I understand that the OS needs to enable the instructions -- I did explicitly change that on x86_64 precisely for mpg123 (*).
However, while we can assume that all x86_64 CPUs support MMX/SSE, the question was what happens on 32bit x86 for CPUs which do not support those instructions. If it crashes on boot for all applications, that's a regression in the OS. If it crashes when an application tries to use instructions not available on the current CPU, that's an application problem.
What if I check for SSE support before setting those flags?
/* check if the cpuid instruction is available */
pushfl
popl %eax
movl %eax, %ecx
xorl $0x200000, %eax
pushl %eax
popfl
pushfl
popl %eax
xorl %ecx, %eax
je no_sse
/* cpuid available, now test the sse feature flag */
movl $1, %eax
cpuid
test $0x2000000, %edx
jz no_sse
/* enable sse */
movl %cr4, %eax
orl $0x600, %eax
movl %eax, %cr4
no_sse:
That's what a canonical OS does. However, do we need to do it for either of the reasons I mentioned earlier?

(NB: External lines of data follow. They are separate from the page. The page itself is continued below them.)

{"compound": "GaSb3Se4Te2", "space_group": "R3m", "method": "r2SCAN+rVV10", "volume per atom [Å³/atom]": 27.4}
{"compound": "Pd3Ir2", "space_group": "C2/m", "method": "DFT-LDA", "DOS within ~0.4 eV of EF [states/eV per atom]": 1.212}
{"compound": "BiGa2Cs2AsO", "space_group": "Cm", "method": "DFT-LDA", "remark": "doubtful", "hole effective mass mh* harmonically averaged over directions [m_e]": 0.316}
{"compound": "Li2RbCsS2", "space_group": "P4mm", "method": "DFT (PBEsol)", "formation energy [eV atom⁻¹]": -1.24}
{"compound": "CaTlSbBr2Cl4", "space_group": "C2", "method": "ωB97X", "remark": "doubtful: it includes the strain energy of another functional's geometry", "E_mix (ref. CaTlSbCl6 and CaTlSbBr6, both P312) [meV per atom]": -1.707}
{"compound": "t-ZrO2", "system": "at 10 GPa", "method": "DFT (PBEsol)", "bulk modulus B [GPa]": 242, "measured": "ZrO2 (P21/c) at ambient pressure: bulk modulus = 187 GPa (single crystal, average of single-crystal elastic constants from Brillouin scattering)"}
{"compound": "As2S3", "space_group": "C2/m", "method": "r2SCAN+D3(BJ)", "volume per atom [Å³/atom]": 21.6, "measured": "As2S3 (P21/c): volume = 23.14 Å³/atom (diffraction)"}
{"compound": "Cd4As5P3", "space_group": "P2", "method": "r2SCAN meta-GGA", "bulk modulus B [GPa]": 47}
{"compound": "Ga2Al3N5", "space_group": "I4/mmm", "system": "at 2 GPa", "method": "DFT (PBEsol)", "lowest zone-center optical phonon frequency (negative if imaginary) [cm^-1]": 145.6, "direction-averaged lattice contribution to the thermal conductivity at 300 K [W m⁻¹ K⁻¹]": 25.29, "κph(300 K) perpendicular to the c axis [W m⁻¹ K⁻¹]": 27.74, "directionally averaged lattice thermal conductivity at 300 K without isotope scattering [W m⁻¹ K⁻¹]": 25.44}
{"compound": "elpasolite AlKCs2F6", "method": "DFT-LDA", "volume per atom [Å³/atom]": 16.1}
{"compound": "Fe2O5", "space_group": "C2/m", "method": "HSE06 hybrid DFT", "remark": "not the ground state", "DOS within ~0.2 eV of EF [states/eV per atom]": 0.143, "spin polarization near EF [%]": 11.97, "largest single-site spin moment (m_max) [μ_B]": 2.848}
{"compound": "Cu3Ni2Ba", "space_group": "P6/mmm", "method": "HSE06 hybrid DFT", "DOS within ~0.2 eV of EF [states/eV per atom]": 0.274}
{"compound": "SnWSSe3", "space_group": "Pmn21", "method": "rVV10", "bulk modulus B [GPa]": 32}
{"compound": "GeSiO4", "space_group": "Cmmm", "system": "+2% biaxial strain in the (001) plane", "method": "DFT (PBEsol)", "volume per atom [Å³/atom]": 8.9}
{"compound": "In2AlGa2Sb5", "space_group": "R3m", "method": "AM05", "formation energy [eV atom⁻¹]": -0.09}
{"compound": "Au2AgInSb", "space_group": "P3m1", "method": "DFT (PBEsol)", "DOS within ~0.2 eV of EF [states/eV per atom]": 0.378, "free-carrier plasma energy averaged over all directions [eV]": 6.298, "basal-plane Drude plasma energy ħω_p [eV]": 6.598, "Drude plasma frequency for light polarized along c [eV]": 5.652, "⟨ρλ⟩ (orientational average) [10⁻¹⁶ Ω m²]": 12.16, "ρλ perpendicular to the c-axis [10⁻¹⁶ Ω m²]": 11.40}
{"compound": "K2SrCd2S4", "space_group": "C2/m", "method": "HSE06 hybrid DFT", "remark": "without LO-TO splitting", "highest Γ-point phonon frequency [cm^-1]": 298}
{"compound": "Mg2CaTe3", "space_group": "Cmcm", "method": "HSEsol", "calculated energy band gap [eV]": 2.13}
{"compound": "Ag2Cu2TiTe4", "space_group": "I-42m", "method": "r2SCAN meta-GGA", "lowest zone-center optical phonon frequency (negative if imaginary) [cm^-1]": 45.12}
{"compound": "CaBiSbF8", "space_group": "Cm", "method": "DD-RSH-CAM", "calculated energy band gap [eV]": 8.21}
{"compound": "CuGe2P3", "space_group": "Imm2", "system": "on the lattice of CuSi2P3", "method": "AM05", "DOS within ~0.2 eV of EF [states/eV per atom]": 0.070}
{"compound": "Ba3Bi2", "space_group": "R-3", "method": "DFT (PBEsol)", "volume per atom [Å³/atom]": 44.6}
{"compound": "Sc3PdGa2", "space_group": "P4/mmm", "method": "PET-OMat-S (machine-learned potential)", "remark": "without LO-TO splitting", "highest Γ-point phonon frequency [cm^-1]": 241}
{"compound": "BeZnTe2", "space_group": "R3m", "system": "+1.2% biaxial strain in the (0001) plane", "method": "MACE-MPA-0 (machine-learned potential)", "volume per atom [Å³/atom]": 26.7}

Also, note that x86_cpuid() already uses cpuid unconditionally, so you might as well skip the "is cpuid supported" part. According to wikipedia, cpuid is supported even in later 486's, and there are probably other assumptions in the 32bit code which prevent from running on pre-Pentium.
But, since the code checking for SSE is so short, we could just do that and not think about it.

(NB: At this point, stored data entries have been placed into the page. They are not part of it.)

Simulation summary

At the harmonic transition-state theory on optB88-vdW//rev-vdW-DF2 level, CH3CCH* → CH3CC* + H* on Mo(110) (remark: the same calculation in rev-vdW-DF2 missed its lab check on barriers) shows a log10 of the forward rate constant in s⁻¹ (200 °C) of 2.7, a log10 of the forward rate constant in s⁻¹ (300 °C) of 4.6, a log10 of the forward rate constant in s⁻¹ (400 °C) of 5.9, a log10 of the backward rate constant in s⁻¹ (300 °C, per site at unit coverages) of 3.4 and a log10 of the reaction probability per collision from the gas (300 °C) of 0.0.
According to harmonic transition-state theory on optB88-vdW//rev-vdW-DF2, cyclo[C(CH2CH3)(SiI3)CHCHCHCH]* dissociation to (EtCp)* and SiI3* over Si-terminated IrSi(011) (indexed with b < a < c) (remark: the same calculation in rev-vdW-DF2 missed its lab check on barriers) has a log10 of the forward rate constant in s⁻¹ (200 °C) of 4.2, a log10 of the forward rate constant in s⁻¹ (300 °C) of 6.0, a log10 of the forward rate constant in s⁻¹ (400 °C) of 7.3, a log10 of the backward rate constant in s⁻¹ (300 °C, per site at unit coverages) of -7.2 and a log10 of the reaction probability per collision from the gas (300 °C) of 0.0.
At the harmonic transition-state theory on optB88-vdW//rev-vdW-DF2 level, the reaction AlH(N(CH3)2)2* → AlH(N(CH3)2)* + N(CH3)2* on Al-terminated γ-TiAl(110) (remark: the same calculation in rev-vdW-DF2 missed its lab check on barriers) shows a log10 of the forward rate constant in s⁻¹ (200 °C) of 3.7, a log10 of the forward rate constant in s⁻¹ (300 °C) of 5.5, a log10 of the forward rate constant in s⁻¹ (400 °C) of 6.8, a log10 of the backward rate constant in s⁻¹ (300 °C, per site at unit coverages) of 7.4 and a log10 of the reaction probability per collision from the gas (300 °C) of 0.0.
At the harmonic transition-state theory on r2SCAN+rVV10//rev-vdW-DF2 level, the ligand-loss step Al(CH3CH(CH2)CH3)3I(ad) → Al(CH3CH(CH2)CH3)2I(ad) + CH3CH(CH2)CH3(ad) on the Al/Sc-terminated Al3Sc(111) slab (remark: the same calculation in rev-vdW-DF2 missed its lab check on barriers; an adsorbate has partly split) shows a log10 of the forward rate constant in s⁻¹ (200 °C) of 7.0, a log10 of the forward rate constant in s⁻¹ (300 °C) of 7.9, a log10 of the forward rate constant in s⁻¹ (400 °C) of 8.5 and a log10 of the backward rate constant in s⁻¹ (300 °C, per site at unit coverages) of 1.6.
At the harmonic transition-state theory on optB88-vdW//rev-vdW-DF2 level, CNH(a) → NH(a) + C(a) on the rhodium (111) surface (remark: the same calculation in rev-vdW-DF2 missed its lab check on barriers) shows a log10 of the forward rate constant in s⁻¹ (200 °C) of -4.6, a log10 of the forward rate constant in s⁻¹ (300 °C) of -1.8, a log10 of the forward rate constant in s⁻¹ (400 °C) of 0.2 and a log10 of the backward rate constant in s⁻¹ (300 °C, per site at unit coverages) of -2.4.
At the harmonic transition-state theory on optB88-vdW//rev-vdW-DF2 level, the reaction CH3C(C)C(C)CH3* → CH3C(C)CCH3* + C* on Ru(0001) (remark: the same calculation in rev-vdW-DF2 missed its lab check on barriers) shows a log10 of the forward rate constant in s⁻¹ (200 °C) of -0.4, a log10 of the forward rate constant in s⁻¹ (300 °C) of 2.0, a log10 of the forward rate constant in s⁻¹ (400 °C) of 3.7 and a log10 of the backward rate constant in s⁻¹ (300 °C, per site at unit coverages) of 4.7.
At the harmonic transition-state theory on r2SCAN+rVV10//rev-vdW-DF2 level, the surface dissociation step CoH(PF2)* + * → Co(PF2)* + H* on Al/Co-terminated CoAl(110) (remark: the same calculation in rev-vdW-DF2 missed its lab check on barriers; the energy of spin polarization is rev-vdW-DF2's; may be too high, as its change with spin is borrowed; the slab's lower magnetic state isn't used) shows a log10 of the forward rate constant in s⁻¹ (200 °C) of 12.4, a log10 of the forward rate constant in s⁻¹ (300 °C) of 12.5, a log10 of the forward rate constant in s⁻¹ (400 °C) of 12.6 and a log10 of the backward rate constant in s⁻¹ (300 °C, per site at unit coverages) of 11.3.
According to harmonic transition-state theory on rev-vdW-DF2, cyclo[CCCH2CH2CCHCH2CH]* → cyclo[CCCH2CHCCHCH2CH]* + H* on Ir(111) (remark: this method missed its lab check on barriers) has a log10 of the forward rate constant in s⁻¹ (200 °C) of 6.7, a log10 of the forward rate constant in s⁻¹ (300 °C) of 7.8, a log10 of the forward rate constant in s⁻¹ (400 °C) of 8.6 and a log10 of the backward rate constant in s⁻¹ (300 °C, per site at unit coverages) of 7.2.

Bonus points if you want to define some of the magic numbers in headers ;-)
I put the CPUID check on purpose, to tease you. :-) Infact, if you were asking me if we should care about supporting CPUs older than the Pentium III (which was the first one to include the SSE instructions in 1999) I would have said -- is this proper english? -- that the chances to see the Rumprun kernel run on such relics is so near to zero that nobody could tell the difference.
However, for I don't known if all the models that followed the Pentium III do support the SSE instructions, I agree with you to add the SSE check (not the CPUID's) and stop thinking about it. And consider giving those magic numbers proper names done.
There might be some embedded x86 CPUs where the lack of SSE is relevant. Anyway, good plan.
I cherry-picked the awk fix. Seems like a useful thing to have regardless of when you get around to revising the SSE patch.
I've put the CPUID and CRx values and flags in a new file: arch/x86/flags.h Tell me if you prefer those defines to be put somewhere else.
reg.h
Also, I'd name x86_64 long mode enable something else than IA32_ENABLE
Finally, comment is out of date: s/cpuid available, now //
Thanks for the 0x20 -> ' ' ;-)
It's not IA32_ENABLE but IA32E_ENABLE: IA32E is Intel's name for long mode. I admit that some comment here and there would be handy. What if I add something like:
/* Extended Feature Enable Register MSR */
#define IA32_EFER 0xc0000080
/* Long Mode Enable */
#define IA32_EFER_IA32E_ENABLE_MASK 0x00000100
to the EFER defines and something similar to the other defines too?
OK for the other points.
Intel didn't invent long mode ;-)
But, anyway, I did ask you to name the constants, so maybe it's easier if we just go with the names you chose.
Generally, you seem to know which way to hold an editor (hope it's vi!). If you have future plans for Rumprun, I could give you push access, so we can avoid more naming discussions...
I didn't say Intel invented it -- they just have their own nomenclature.
At the moment I don't have future plan. I think the unikernel (whether Rumprun or others) has some place in the future of the cloud computing and as a software engineer worth his salt I cannot ignore it.
(sorry, I'm mostly an Emacs user but I don't dislike vi)
Ok, adjust your branch for the non-naming parts, and I'll merge it.
I changed my mind -- after all, I don't like Intel's nomenclature. I've also shortened the names.
Ok. Send another pull req if you change your mind again ;-)
Thank you!
This pull request fixes two unrelated issues. The first is a problem with awk: if the current locale defines as the decimal dot something different from a dot (e.g., a comma),
build-rr.sh
fails to parse gcc and ld's version numbers.The second issue is that at boot CR4's OSFXSR flag is left cleared, preventing the Rumprun unikernel from using the floating point routines contained in the compiler_rt library, when compiled for the 32 bit i386 architecture. I've also enabled the OSXMMEXCPT flag (to keep the boot code in sync with the 64 bit version).